The naming may not be the best, but you are looking for, respectively, FORM and LOAD:

‌>> form [a b c]
== "a b c"

‌>> load "a b c"
== [a b c]

Not entirely true

>> form [note what [] happens]
== "note what  happens"
>> form [note what [really] happens]
== "note what really happens"

If you have strong feelings about what the natural intent of TO is, that's something that needs to be pinned down, and it's getting closer I think:

Right, this might be what you would want or expect, but if you expect that all in quotes is transformed into a block! then this trivial task is becoming a little more difficult.

This was more meant as a home for those tasks that newcomers would be easy peasy straightforward and that proofed to be a little more tricky in Rebol/Ren-C. To hand some neat tricks and functions and oneliners discuss other solutions wrt speed and readability and alike.

I agree on the TO matrix to be well defined and it needs work for sure, all things can use more of that always :wink:

Or:

>> mold/only [note what [] happens]
== "note what [] happens"

Just occurred to me—this is the opposite of /ONLY usage elsewhere.

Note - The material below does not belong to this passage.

At the r2SCAN+U level, Ni₂Sr₃O₆ (R3̄c) shows an other spins edge below the valence band top of 0.06 eV and an other spins edge above the conduction band bottom of 0.07 eV. At the r²SCAN level, LaIrSiN (P4/nmm) shows a colour CIELAB (L*) of 62, a colour CIELAB (a*) of 2, a colour CIELAB (b*) of -7 and a colour CIELAB (C*) of 7. At the r2SCAN shifted to the HSE06 gap level, CaSbF₅ (Cc) shows a refractive index at long wavelengths of 1.56, an electronic permittivity of 2.42, a refractive index at 589 nm of 1.57, a birefringence at long wavelengths of 0.058, a birefringence at 589 nm of 0.064 and a Abbe number of 43. At the r2SCAN+U level, VMgCaF₆ (P3̄1c) shows a magnetisation of 0.30 T. At the r2SCAN+U level, Fe₂OBr₂ (Fddd) shows an electron mass (along c) of 1.1 m_e, an electron mass (along a) of 1.9 m_e and an electron mass (along b) of 2.5 m_e. According to r²SCAN, ZrTi2O6 (P1) has a bulk over shear modulus of 2.60, a longitudinal sound speed of 7.46 km/s, a transverse sound speed of 3.76 km/s, a mean sound speed of 4.22 km/s, a Debye temperature of 566 K and a minimum lattice thermal conductivity of 1.7 W/(m K). At the r²SCAN level, Sr4Sn5Si2 (P2/m) shows a plasma frequency of 3.00 eV, a rms Fermi velocity of 4.85 ×10⁵ m/s, a resistivity times mean free path of 28.3 ×10⁻¹⁶ Ω m², a lowest plasma frequency of 2.64 eV, a highest plasma frequency of 3.38 eV and a resistivity times mean free path along best axis of 25.0 ×10⁻¹⁶ Ω m². According to r²SCAN, IrPd3Ge4 (Pm) has a reflectance (450 nm) of 50 %, a reflectance (550 nm) of 51 %, a reflectance (633 nm) of 51 % and a reflectance (650 nm) of 51 %. At the r²SCAN level, Am₄Al₆PoO₁₂ (I4̄3m) shows a volume of 18.0 Å³ per atom. According to r2SCAN+rVV10, UTl₂O₂Cl₄ (C2/m) has a formation energy of -2.04 eV per atom. At the r²SCAN level, SnIr₂Ba₂ (C2/c) shows an elastic constant (C44) of 26.4 GPa, an elastic constant (C55) of 31.9 GPa, an elastic constant (C66) of 36.9 GPa, an elastic constant (C15) of -8.6 GPa, an elastic constant (C25) of -1.8 GPa and an elastic constant (C35) of -2.6 GPa. At the r2SCAN+U level, Tl2YNpCl8 (P2/m) shows an electrons per atom (filled shells, Tl 6s) of 1.9, a band centre from the valence band top (filled shells, Tl 6s) of -3.98 eV, an electrons per atom (filled shells, Tl 6p) of 0.7, an electrons per atom (filled shells, Y 4d) of 1.6, an electrons per atom (filled shells, Np 6d) of 1.6 and an electrons per atom (filled shells, Np 5f) of 4.2. At the r²SCAN level, Nb₂ZrCa₃N₆ (C2/m) shows a states at the Fermi level per eV per atom of its element (Ca 3d) of 0.16, a states at the Fermi level per eV per atom of its element (Zr 4d) of 0.37, a states at the Fermi level per eV per atom of its element (Nb 4d) of 0.94 and a states at the Fermi level per eV per atom of its element (N 2p) of 0.13. At the r²SCAN level, La₂C₂F (C2/c) (remark: metallic, and in good metals electrons carry most of the heat) shows a bulk over shear modulus of 2.17, a longitudinal sound speed of 4.15 km/s, a transverse sound speed of 2.21 km/s, a mean sound speed of 2.47 km/s, a Debye temperature of 275 K and a minimum lattice thermal conductivity of 0.66 W/(m K). At the r²SCAN level, HgMgF₆ (R3̄) shows a sizes of spin moments (with spin-orbit coupling, Hg) of 0.60 μB, a sizes of spin moments (with spin-orbit coupling, F) of 0.22 μB and a net spin moment (with spin-orbit coupling) of 1.96 μB per formula unit. According to r²SCAN, Ga₂Ir₃Mg₂ (R3̄m) has a resistivity times mean free path along worst axis of 18.8 ×10⁻¹⁶ Ω m².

If my suggestion for replacing /ONLY were in play, it would work the opposite here:

>> mold [note what [] happens]
== "[note what [] happens]"
‌
‌>> mold only [note what [] happens]
== "[[note what [] happens]]"

that would be

>> mold [note what [] happens]
== "note what [] happens"

>> mold only [note what [] happens]
== "[note what [] happens]"

Which implies that BLOCK! is special when it comes to MOLD, which would be fine by me.

In the isotopic era, we have an answer... which is to say that if you mold a SPLICE!, the delimiters are not there!

>> mold [like so]
== "[like so]"

>> mold spread [like so]
== "like so"

Poetically, it solves the exact problem that splices did for APPEND/ONLY and such!